TEXT PASSAGE:
The holidays can be particularly stressful for couples who don’t share the same spiritual or religious views. Should an atheist attend midnight mass with the in-laws? Are Christmas trees or menorahs OK? Without clear expectations, getting through December with your nerves intact can be challenging. “Everybody has to negotiate — neither partner can declare everything non-negotiable. That’s not OK,” says Dale McGowan, a longtime atheist and the author of the book “In Faith and in Doubt.” “What they have to do is pick and choose. Asking their partner to give up everything is not fair.”
McGowan shares his thoughts on how couples can respect both of their belief systems and strengthen their relationship in the process.
Should everyone attend services? That depends. McGowan says every couple should talk about their negotiables and non-negotiables. “My wife’s extended family is quite religious and I go to church every year with my mother-in-law,” explains McGowan, who says his wife was a Southern Baptist when they married 23 years ago. “For me, going to church with her was a perfectly fine compromise and a way to honor a part of our family. That meant a lot to her.”
Some things can’t be compromised: “If you have an atheist who had a painful separation from religion, it can be really difficult for someone to attend church,” explains McGowan. “People have to respect that.” If you or your partner feel like you absolutely cannot participate in religious activities, it’s vital that you talk about it. “Maybe the family will go and they’ll just explain that dad is going to stay home,” McGowan says.

EXERCISE:
Please list, in order, every sentence that ends with a question mark in the text about couples with different religious views at the holidays.

DATASET ENTRIES:
## one potassium atom on a free-standing graphene sheet with a double-vacancy defect
HSE06+rVV10 on r2SCAN+rVV10 geometries results
remark: not checked against measurements
activation energy for penetration of the sheet from the site where it lands: 7.23 eV

## single Na atom on freestanding monolayer 1H-MoS2 with one Mo and three adjacent S atoms removed from the upper face
rev-vdW-DF2 on r2SCAN+rVV10 geometries results
remark: not checked against measurements
activation energy for passing through the sheet from above, starting from the landing site: 1.68 eV
crossing barrier from the lower face to the upper face, with the landed adatom as initial state: 1.69 eV

## W (single atom) / free-standing pristine 1L 1T-HfSe2
rev-vdW-DF2 on r2SCAN+rVV10 geometries results
remark: not checked against measurements
activation energy for penetration of the sheet from the site where it lands: 1.36 eV

## individual Co atom on free-standing graphene with a pore-6 defect (six atoms of one ring removed), its 6 edge atoms each decorated with a single H
HSE06+rVV10 on r2SCAN+rVV10 geometries results
remark: not checked against measurements; assumes that the spin changes freely
activation energy for penetration of the sheet from the site where it lands: 1.13 eV

## Ir adatom on a free-standing 1H-WS2 monolayer with a V_S2 column vacancy (top and bottom S of the same column missing)
HSE06+rVV10 on r2SCAN+rVV10 geometries results
remark: not checked against measurements; leaving the opening costs more
activation energy for penetration of the sheet from the site where it lands: 2.39 eV

## single Au atom on free-standing monolayer 1H-MoTe2 with a single Mo vacancy
rev-vdW-DF2 on r2SCAN+rVV10 geometries results
remark: not checked against measurements; a trap on the path costs more to leave; leaving the opening costs more
activation energy for penetration of the sheet from the site where it lands: 0.56 eV

## single Bi atom on freestanding graphene with an alternating N/O-substituted divacancy of 4 rim atoms
RPBE on r2SCAN+rVV10 geometries results
remark: not checked against measurements; the highest hop lies on one face, not in the crossing
activation energy for penetration of the sheet from the site where it lands: 1.39 eV

## Re adatom on a free-standing 1H-MoS2 monolayer with a V_S2 column vacancy (top and bottom S of the same column missing)
HSE06+rVV10 on r2SCAN+rVV10 geometries results
remark: not checked against measurements; leaving the opening costs more
activation energy for penetration of the sheet from the site where it lands: 2.21 eV

## free-standing monolayer h-BN with a four-atom hole (one N and its three neighbours) whose 6 rim atoms are O-substituted, plus one adsorbed Ga atom
RPBE on r2SCAN+rVV10 geometries results
remark: not checked against measurements
activation energy for penetration of the sheet from the site where it lands: 0.88 eV

## one Co atom on free-standing monolayer 1T-PtS2 with two S vacancies, one in each face and as close as they can be
r2SCAN+rVV10 results
remark: not checked against measurements; the saddle is unconfirmed; the empty opening is metastable; assumes that the spin changes freely; leaving the opening costs more
activation energy for penetration of the sheet from the site where it lands: 0.78 eV

## Ir (single atom) / free-standing pristine 1L 1T-SnS2
RPBE on r2SCAN+rVV10 geometries results
remark: not checked against measurements
activation energy for penetration of the sheet from the site where it lands: 1.86 eV

## one Y atom on free-standing monolayer h-BN with a divacancy
rev-vdW-DF2 on r2SCAN+rVV10 geometries results
remark: not checked against measurements; leaving the opening costs more
activation energy for penetration of the sheet from the site where it lands: 2.24 eV

## Au single atom + V_Se(top) + V_Se(bottom), nearest pair, in free-standing 1T-PtSe2 monolayer
HSE06+rVV10 on r2SCAN+rVV10 geometries results
remark: not checked against measurements; leaving the opening costs more
activation energy for penetration of the sheet from the site where it lands: 2.06 eV

## one hafnium atom on a free-standing graphene sheet with a double-vacancy defect
RPBE on r2SCAN+rVV10 geometries results
remark: not checked against measurements; leaving the opening costs more
activation energy for penetration of the sheet from the site where it lands: 1.98 eV

## one yttrium atom on an unsupported, defect-free monolayer of 1H-TaS2
RPBE on rev-vdW-DF2 geometries results
remark: not checked against measurements
activation energy for penetration of the sheet from the site where it lands: 3.95 eV

## single Au adatom on suspended graphene with one C vacancy, biaxially stretched by 2%
RPBE on r2SCAN+rVV10 geometries results
remark: not checked against measurements; leaving the opening costs more
activation energy for penetration of the sheet from the site where it lands: 2.27 eV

SOLUTION FOR THIS EXERCISE:
- Should an atheist attend midnight mass with the in-laws?
- Are Christmas trees or menorahs OK?
- Should everyone attend services?